At first, East Central University — a public university with 4,000 students in Ada, about 80 miles (130 kilometers) southeast of Oklahoma City — complied with the request from Americans United for Separation of Church and State, removing Bibles and other Christian-themed items from the colonial-style chapel that was donated by a longtime regent in 1957. But before the cross could be taken down, the matter had drawn the attention of religious leaders as well as Oklahoma's Republican attorney general, who is running for re-election next year.

Now the university is letting Attorney General Mike Hunter handle the matter while it waits to find out whether Americans United for Separation of Church and State will sue.

While some conservatives see the letter that Americans United sent this summer as an effort by out-of-state atheists to impose their values on the Bible Belt, the group says it took action after someone in the community raised concerns and that it's just asking the university to follow the law.

"The display of a Latin cross on government property violates basic Establishment Clause rules," the letter from Americans United states, referring to the First Amendment of the U.S. Constitution, which prohibits governmental entities from endorsing a religion. "Please remove or cover the religious displays and items."

Many students, however, said the chapel should remain as is.

"We're in the Bible Belt of America, and this is a Christian-background community," said 20-year-old Caleb Watson, a sophomore from the nearby community of Tupelo. "You can go to another country and they're going to express their religious values and expect you to assimilate."

It's not the first time religious artifacts at a public university in the U.S. have sparked controversy. The president of the College of William and Mary in Virginia put one of the nation's oldest schools at the center of the church-state debate when he ordered a cross removed from its historic chapel in 2006 in an attempt to make the chapel more welcoming to students of all faith. After a public backlash, the cross was returned and placed in a glass case.

Still, Alex Luchenitser, an attorney for Americans United, said the case is unusual.

"We've received complaints involving public schools displaying religious items on school property, and we've written complaint letters, but often the religious items were removed without having to go to court," said Luchenitser, adding that his group is still deciding whether to sue.

After a local pastor and founder of a Christian radio network jumped into the fray, the university heard from people across the country, said East Central spokesman Brian Johnson.

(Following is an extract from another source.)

r2SCAN meta-GGA predicts that Sn2SiGe3 (space group Cm) (uniaxial strain ∥ [010]: +1%) has a longest distance from Ge to its first shell of neighbours of 2.693 Å and a mean transverse strain of -0.198 %. PBE+D3(BJ) gives GeF2 (space group Pnma) (-1.5% biaxial strain in the (010) plane) a longest distance from Ge to its first shell of neighbours of 2.000 Å and a strain normal to the (010) plane of 0.642 %. r2SCAN meta-GGA gives Si3GeSn2 (space group Imm2) (uniaxial strain ∥ [001]: -1.6%) a longest distance from Ge to its first shell of neighbours of 2.599 Å. DFT (PBE) predicts that GeCO4 (space group C2) (external pressure of 5 GPa) has a longest distance from Ge to its first shell of neighbours of 1.828 Å and a change in volume of -13.97 %. DFT (PBE) gives SiGe (space group P1) (external pressure of 5 GPa) a longest distance from Ge to its first shell of neighbours of 2.475 Å and a change in volume of -6.207 %. DFT (PBE) predicts that Sr6SiGeO2 (space group Pmma) (under biaxial strain of +2.4% in the (001) plane) has a longest distance from Ge to its first shell of neighbours of 3.339 Å and a strain normal to the (001) plane of -1.268 %. DFT (PBEsol) predicts that PdPtGeSi (space group Pm) (external pressure of 2.5 GPa) has a longest distance from Ge to its first shell of neighbours of 2.905 Å and a change in volume of -1.440 %. DFT (PBEsol) predicts that SnSi3C2Ge2 (space group Pmm2) (-0.75% uniaxial strain along [010]) has a longest distance from Ge to its first shell of neighbours of 2.435 Å and a mean transverse strain of 0.238 %. r2SCAN meta-GGA gives the scandium cobalt germanide Sc3Co2Ge3 (space group Cmcm) (under biaxial strain of -2% in the (001) plane) a longest distance from Ge to its first shell of neighbours of 2.470 Å and a strain normal to the (001) plane of 1.769 %. r2SCAN meta-GGA predicts that GeSi2O6 (space group C222) (uniaxial strain ∥ [001]: +1%) has a longest distance from Ge to its first shell of neighbours of 1.728 Å and a mean transverse strain of -0.432 %. DFT (PBEsol) gives Li4GeO4 (lithium orthogermanate) (space group P-1) (under biaxial strain of +2% in the (001) plane) a longest distance from Ge to its first shell of neighbours of 1.795 Å and a strain normal to the (001) plane of -1.166 %. DFT (PBEsol) gives SnGeSi4 (space group Imm2) a longest distance from Ge to its first shell of neighbours of 2.421 Å.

In a video posted live on social media, pastor Randall Christy of Union Valley Baptist Church, said, "They're about to cut that cross off the top of that steeple. They're about to bring a crane in and literally cut it off, and we're not real happy about this."

That's when Hunter stepped in and accused Americans United for Separation of Church and State — which he called "an out-of-state interest group" — of trying to "bully the university and the state of Oklahoma."

"We absolutely reject the demand to remove the cross or other religious material or icons in the church," he said.

The university now refers questions about the chapel to Hunter, who has promised to defend the university in court if necessary.

But legal experts say religious monuments on government property clearly raise constitutional concerns that the government is endorsing a particular faith. Just last year, Oklahoma's highest court ordered a granite monument of the Ten Commandments be removed from the Capitol.

"The constitutionality of the chapel with its cross and Christian iconography, ironically, depends on whether those symbols have retained their religious meaning, which would make them more suspect, or whether they now come across as more historical or artistic than holy," said University of Oklahoma law professor Joseph Thai. "Controversies such as this one over religious monuments and symbols on public property have spawned litigation across the country, with wins and losses on both sides, stirring up the very kind of religious divisions that the First Amendment was adopted in part to prevent."